At one point the more progressive wing of the student body decided that traditional music would no longer be sung at Mass, that is when we were still going to Mass. They came into the chapel armed with kazoos. Hearing “
Tantum Ergo” played on a kazoo is definitely an interesting experience. The faculty acquiesced and we started singing non-religious songs at Mass, such songs as “Today while the Blossoms Still Cling to the Vine” (It was religious. It mentioned “wine.”) By that time, the inmates were clearly running the asylum. Another chapel incident sticks out in my mind. We all regularly received Holy Communion in the hand, though at the time it was forbidden, and usually the paten and the cup were passed around. Everyone took Communion instead of receiving it. This had the desired effect of ending the notion of the consecrated hands of the priest.
Cardinal Cody was coming for a visit and the great moral lights of the seminary faculty reminded us that were not to receive Communion in the hand when his eminence was there, but in the prescribed manner, on the tongue. You may ask “What’s wrong with that? Everyone receives in the hand now.” You are missing my point. We were actively being encouraged to rebel unless it might cause trouble for our teachers. In that case, the moral thing was to lie to authority. Piety was actively discouraged. Only a few die-hards attended daily Mass, which was a “dialogue homily, stand around the altar with ‘interesting’ bread and port wine” sort of thing. I suspect that weeks went by without a valid Mass being said in the seminary.
As things progressed, to be curious about how to say the Breviary (the traditional daily prayers of the clergy and religious orders) was a good way to get into trouble. Excessive attendance at Mass or the public and regular recitation of the Rosary were reason for dismissal from the seminary. Excessive piety was a danger sign of an unstable and reactionary mind.

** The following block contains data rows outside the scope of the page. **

wurtzite AlN in P63mc, B on Al's site next to O on N's site, in its lowest form at each charge
functional: HSE
remark: not checked against measurements
change in charged-state formation energy at EF = VBM, q = -1, hydrostatic ΔV/V = -1.5%: -66 meV
change in charged-state formation energy at EF = VBM, q = -1, hydrostatic ΔV/V = +1.5%: 57 meV
change in defect formation energy at -2% biaxial strain in the (001) plane for charge state -1, with the Fermi level at the VBM: -5 meV
change in defect formation energy at +2% biaxial strain in the (001) plane for charge state -1, with the Fermi level at the VBM: -96 meV
change in defect formation energy at -1% strain under uniaxial stress along [100] for charge state -1, most favorable orientation, Fermi level at the VBM: -81 meV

In all honesty, things are immeasurably better now. Seminarians are once again encouraged to pray, but the damage had been done. Almost two generations of priests were taught that traditional piety was immature and even wrong. We were made to sneer at the simple faith and devotion that had for centuries sustained the culture and the Church. We were taught that the moral thing was to destroy the values and customs of the past. And we were remarkably successful. The Church in Europe and the Americas is a shadow of itself. The real horror was that we were taught to think our way around sin. If I can think my way around one sin I can think my way around any sin. And believe me, we, the clergy, have thought our way around a lot of sins.
How many have rejected Christ and the Church because I and some of my fellows, Christ’s ambassadors in the world, have failed to be holy or even to risk appearing excessively pious?